WASHINGTON - The Department of Education said on Thursday that 15 states and the District of Columbia are in the final running for new stimulus grants to be distributed this spring.
The states, which include financially strapped New York and Florida, will send representatives to the nation's capital for one more round of judging in the Race to the Top grant program.
The $787 billion American Recovery and Reinvestment Act allotted $4.35 billion for the program, which will have two phases of funding.
The Education Department said it will award half or less of the money available in April in the first phase to save funds for the second phase.
We are setting a high bar, and we anticipate very few winners in Phase One, Education Secretary Arne Duncan said in a statement.
Applications for the second phase are due June 1.
In the days to come, we will be reviewing the proposals of the finalist states with an eye on improving our application and making another bid for the second round of Race to the Top funding, said Governor Brad Henry of Oklahoma, a state that did not make the cut.
The grants are designed to spur innovation in education and boost support for semi-autonomous charter schools. President Barack Obama has asked Congress to back yet another round of Race to the Top with $1 billion after the two-year stimulus plan ends at the end of 2010.
Altogether, 40 states and the District of Columbia applied in the first phase, and any state that does not receive funds may apply in the second stage.
Rhode Island, which has had one of the highest unemployment rates in the country for more than a year, was selected as a finalist. Illinois, where Duncan once served as chief executive of Chicago schools, and its Midwestern neighbor, Ohio, were also selected.
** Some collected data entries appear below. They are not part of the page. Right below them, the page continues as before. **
Computed values

monoclinic HfO2 (P21/c), Br on O's site, in its lowest form at each charge
functional: r2SCAN
remark: not checked against measurements
lowest principal value of the elastic dipole (positive if it expands the crystal) (charge +1, Fermi level at the valence band top): -0.6 eV
middle principal value of the elastic dipole (positive if it expands the crystal) (charge +1, Fermi level at the valence band top): 9.4 eV
highest principal value of the elastic dipole (positive if it expands the crystal) (charge +1, Fermi level at the valence band top): 29.1 eV

4H-SiC, Au_{Si} defect, in its lowest form at each charge
functional: HSE06
remark: not checked against measurements
lowest principal value of the elastic dipole (positive if it expands the crystal) (charge +1, Fermi level at the valence band top): 7.8 eV
middle principal value of the elastic dipole (positive if it expands the crystal) (charge +1, Fermi level at the valence band top): 11.9 eV
highest principal value of the elastic dipole (positive if it expands the crystal) (charge +1, Fermi level at the valence band top): 15.4 eV

AlN, Oᵢ defect, in its lowest form at each charge
functional: HSE06
remark: not checked against measurements
lowest principal value of the elastic dipole (positive if it expands the crystal) (charge -2, Fermi level at the valence band top): 3.1 eV
middle principal value of the elastic dipole (positive if it expands the crystal) (charge -2, Fermi level at the valence band top): 20.8 eV
highest principal value of the elastic dipole (positive if it expands the crystal) (charge -2, Fermi level at the valence band top): 20.8 eV

GaN, Mgᵢ defect, in the lowest form on its migration path
functional: HSE06
remark: a rival form or path lies close; not checked against measurements
lowest principal value of the elastic dipole (positive if it expands the crystal) (charge +2, Fermi level at the valence band top): 7.7 eV
middle principal value of the elastic dipole (positive if it expands the crystal) (charge +2, Fermi level at the valence band top): 16.5 eV
highest principal value of the elastic dipole (positive if it expands the crystal) (charge +2, Fermi level at the valence band top): 16.5 eV

c-BN, Cu substitutional on B, lowest formation energy configuration for each q
functional: DD-r2SCAN
remark: not checked against measurements
lowest principal value of the elastic dipole (positive if it expands the crystal) (charge -1, Fermi level at the valence band top): 19.3 eV
middle principal value of the elastic dipole (positive if it expands the crystal) (charge -1, Fermi level at the valence band top): 26.7 eV
highest principal value of the elastic dipole (positive if it expands the crystal) (charge -1, Fermi level at the valence band top): 26.7 eV

diamond (C), O_{C} defect, in its lowest form at each charge
functional: r2SCAN
lowest principal value of the elastic dipole (positive if it expands the crystal) (charge -1, Fermi level at the valence band top): -3.6 eV
middle principal value of the elastic dipole (positive if it expands the crystal) (charge -1, Fermi level at the valence band top): 17.6 eV
highest principal value of the elastic dipole (positive if it expands the crystal) (charge -1, Fermi level at the valence band top): 27.4 eV

Si, Ptᵢ defect, in the lowest form on its migration path
functional: PBEsol
remark: the same calculation in r2SCAN missed its lab check
lowest principal value of the elastic dipole (positive if it expands the crystal) (charge 0): 6.6 eV
middle principal value of the elastic dipole (positive if it expands the crystal) (charge 0): 7.8 eV
highest principal value of the elastic dipole (positive if it expands the crystal) (charge 0): 7.8 eV

monoclinic Ga₂O₃, Oᵢ–Ti_{Ga} complex, in its lowest form at each charge
functional: HSE06
remark: not checked against measurements
lowest principal value of the elastic dipole (positive if it expands the crystal) (charge -1, Fermi level at the valence band top): 9.5 eV
middle principal value of the elastic dipole (positive if it expands the crystal) (charge -1, Fermi level at the valence band top): 16.4 eV
highest principal value of the elastic dipole (positive if it expands the crystal) (charge -1, Fermi level at the valence band top): 16.6 eV

quartz (SiO₂) (#154), Feᵢ defect, in its lowest form at each charge
functional: HSE06
remark: the supercell may bias an open shell's anisotropy; not checked against measurements
lowest principal value of the elastic dipole (positive if it expands the crystal) (charge +1, Fermi level at the valence band top): 1.0 eV
middle principal value of the elastic dipole (positive if it expands the crystal) (charge +1, Fermi level at the valence band top): 1.5 eV
highest principal value of the elastic dipole (positive if it expands the crystal) (charge +1, Fermi level at the valence band top): 4.5 eV

beta-Si3N4 (P63/m), B on Si's site next to B on Si's site, in its lowest form at each charge
functional: HSE06
remark: the supercell may bias an open shell's anisotropy; not checked against measurements
lowest principal value of the elastic dipole (positive if it expands the crystal) (charge -1, Fermi level at the valence band top): -25.5 eV
middle principal value of the elastic dipole (positive if it expands the crystal) (charge -1, Fermi level at the valence band top): -20.4 eV
highest principal value of the elastic dipole (positive if it expands the crystal) (charge -1, Fermi level at the valence band top): -18.9 eV

NiSi₂ (#225), Va_{Si}–P_{Si} complex, in the lowest form on its migration path
functional: PBEsol
remark: not checked against measurements
lowest principal value of the elastic dipole (positive if it expands the crystal): -10.3 eV
middle principal value of the elastic dipole (positive if it expands the crystal): -9.4 eV
highest principal value of the elastic dipole (positive if it expands the crystal): -8.4 eV

α-Al2O3 (R-3c), Ni on Al's site, in its lowest form at each charge
functional: HSE06
remark: the supercell may bias an open shell's anisotropy; not checked against measurements
lowest principal value of the elastic dipole (positive if it expands the crystal) (charge 0): -0.3 eV
middle principal value of the elastic dipole (positive if it expands the crystal) (charge 0): 0.1 eV
highest principal value of the elastic dipole (positive if it expands the crystal) (charge 0): 6.4 eV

The South dominated the list, with North Carolina, South Carolina, Tennessee, Georgia, Kentucky and Louisiana all advancing to the final round of applications.
Governor Jim Doyle of Wisconsin said his state's plan to boost early childhood development, address achievement declines between middle school and high school, and increase teacher quality was rejected. The state is not committed to reforming Milwaukee public schools, which have had to increase class sizes and lay off educators, he said.
The train is leaving the station. But because the Milwaukee School Board continues to cling to the status quo -- and because the State Legislature has so far failed to make real reforms -- Wisconsin is not on that train, he said in a statement.